On August 18, 1920, something remarkable occurred in American politics: the Constitution was amended for the nineteenth time, but this time women were given a voice in American politics. Throughout the history of the United States, the Constitution has been amended to deal with unanswered questions from the Founding Era. One of those questions included the role of women in American political society.
Prior to 1920, women did not have the right to vote in American elections. Without this right, women felt voiceless in their own society, unable to vote for the people who would represent them in Congress. Strong suffragettes, such as Susan B. Anthony, Elizabeth Cady Stanton, and Lucretia Mott propelled the fight for women’s suffrage. Their work culminated in the Seneca Falls Convention of 1848, in which women met to develop a platform to fight for their involvement in politics.
But the fight for women’s rights was replaced by a greater threat to the Union at the time: slavery. Unthinkable to many American women at the time was the idea that African American slaves would receive the right to vote prior to literate Caucasian women. Women at this time were already active members of their societies, yet they would have to wait another fifty-five years until their voices would be heard.

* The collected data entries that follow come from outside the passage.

First-principles data

B4 MgS, relaxed from Cmc2_1; MACE-MPA-0 (machine-learned potential); volume: 23.2 Å³ per atom [observed: MgS (Fm-3m): volume = 17.61 Å³/atom (diffraction)]
CdPbSeTe [R3m, No. 160], at 6 GPa; PET-OMat-S (machine-learned potential); volume: 26.4 Å³ per atom
Br2Mn, isolated sheet; revPBE (remark: not the ground state); net moment: 1.67 μB per atom
Bi4CaMn2Sr [P4mm, No. 99], [100] axis strained by +2.4%, remaining dimensions unchanged; DFT (PBEsol) (remark: not the ground state); net moment: 0.98 μB per atom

Simulation summary

| Crystal | Space group | Functional | Result |
|---|---|---|---|
| Al1 Ga1 In1 P3 | P3m1, no. 156 | DFT (r2SCAN) | lattice constant a 3.961 Å; lattice constant c 9.751 Å; density 3.816 g/cm³; mean distance to the nearest neighbour 2.390 Å; shortest distance from In to its first shell of neighbours 2.490 Å; longest distance from In to its first shell of neighbours 2.547 Å |
| Sc2AlN3 | Immm | DFT (PBEsol) | lowest optical phonon at the zone centre (negative if imaginary) 125.0 cm⁻¹ |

Q: What does DFT-PBE give for TaAsCl [#164] (remark: doubtful: it includes the strain energy of another functional's geometry)?
A: The energy relative to the P-6m2 ordering with 33% unlike pairs is 8.749 meV/atom.

Q: What does PBEsol0 give for In2SeS [P-3m1] (P3m1 order with 0% unlike pairs) (remark: doubtful: it includes the strain energy of another functional's geometry)?
A: The energy relative to the P-6m2 ordering with 33% unlike pairs is -0.639 meV/atom.

Q: What does DFT-r2SCAN give for TaNbC2 [P-6m2] (P-6m2 order with 100% unlike pairs) (remark: doubtful: it includes the strain energy of another functional's geometry)?
A: The energy relative to the P-6m2 ordering with 33% unlike pairs is -0.392 meV/atom.

Task: estimate the MACE-MPA-0 (machine-learned potential) result for Al2SeS [#187] (P-6m2 atomic arrangement with 0% mixed pairs) (remark: doubtful: it includes the strain energy of another functional's geometry).
Answer: energy relative to the P-6m2 ordering with 33% unlike pairs -6.045 meV/atom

Formula & Case & Functional & Remark & Result \\
\hline
Si(100)-(2×1) with one Si–NH2 and one Si–H on every dimer (same-side NH2 ordering along the row) & reaction N-H* + Zr(NMe2)4 → N-Zr(NMe2)3* + HNMe2 (first ligand exchange), slab area 1.18 nm² per cell & transition-state theory on HSE06-D3(BJ)//r²SCAN+rVV10 & r2SCAN+rVV10 missed its lab check on barriers & log10 of the rate constant (s⁻¹) for reaction from the adsorbed state at 100 °C 6.8; log10 of the rate constant (s⁻¹) for reaction from the adsorbed state at 200 °C 7.8; log10 of the rate constant (s⁻¹) for reaction from the adsorbed state at 300 °C 8.5; log10 of the rate constant (s⁻¹) for reaction from the adsorbed state at 400 °C 8.9 \\
otherwise H-passivated Si(001)-2×1 surface & reaction SnH3* + H* → SnH2* + H2(g) (elimination from an adsorbed fragment; the group's H leaves with the other site's H) at neighbouring atoms of two dimers in one row (Ge-SnH3 and Ge-H), periodic surface cell, 2.36 nm² & transition-state theory on RPBE//r²SCAN+rVV10 & not checked against measurements; a spin crossing wasn't calculated & log10[k(400 °C)/s⁻¹] 2.5; log10[k(600 °C)/s⁻¹] 5.1; log10[k(800 °C)/s⁻¹] 6.8; log10[k(1000 °C)/s⁻¹] 8.0 \\
amorphous SiO2 surface bearing 4.1 OH groups per nm² & reaction O-H* + O-Zr(NMe2)3* → (O)2Zr(NMe2)2* + HNMe2 (later ligand exchange; following O-H* + Zr(NMe2)4 → O-Zr(NMe2)3* + HNMe2; the grafted Zr is bonded to one O of the surface), periodic surface cell, 1.45 nm² & transition-state theory on RPBE//r²SCAN+rVV10 & r2SCAN+rVV10 missed its lab check on barriers; may be largely strain; one patch of a glass that a learned potential made & log10[k(100 °C)/s⁻¹] 9.4; log10[k(200 °C)/s⁻¹] 10.0; log10[k(300 °C)/s⁻¹] 10.5; log10[k(400 °C)/s⁻¹] 10.8 \\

Entering into the 20th century, the American suffragette movement received a boost when England granted women’s suffrage in 1906. The American suffragettes would continue their fight for the next fourteen years, garnering the support of many prominent politicians, including President Woodrow Wilson.
Two years after the conclusion of World War I, Congress finally ratified the Nineteenth Amendment, guaranteeing the right to vote to all American citizens, regardless of sex. Finally, women across the nation would have an equal voice in the laws and politics that would govern them.
While many women today cherish their right to vote, many do not realize how miraculous it is. It took women over a century to gain the right to vote in 1920; now looking back almost a century later, women in America are some of the most active members of the political sphere.
The Nineteenth Amendment empowered women to have their voices heard in politics. No longer were they to submit to laws passed by men whom they never consented to represent them. This empowered women to invest in American politics more than ever before.
Since 1920, women have colored American politics and have shaped the development of the U.S. coming into the 21st century. Women have served throughout the sectors of government and have impacted the nation’s policies in favor of legislation that empowers women to take advantage of all opportunities presented. Never before have women had this great of opportunity to impact their nation.
As a proud, patriotic American woman, I greatly value my right to vote, as it enables me to have a voice in how my government is to operate. I utilize that voice to strive to limit the government to further empower women and increase their ability to better their lives. I value the right to vote, not only because it allows me to impact American politics in pursuit of the great principles of the American Founding, but because it opened the door to women everywhere to be seen as equals and be the definers of their fates.
Perhaps the greatest reason Americans should cherish the Nineteenth Amendment is that women around the world continue to be oppressed and silenced by their governments. These women are unable to follow their dreams and determine their futures. It is vital for Americans, especially American women, to fight for their counterparts throughout the globe in their pursuit of the right to vote and be seen as equal in their societies.
As we approach the anniversary of the ratification of the Nineteenth Amendment, take time to be thankful for what we American women enjoy and remember how unique it is to women around the world. Women a century ago fought for our right to vote; let us not take it for granted.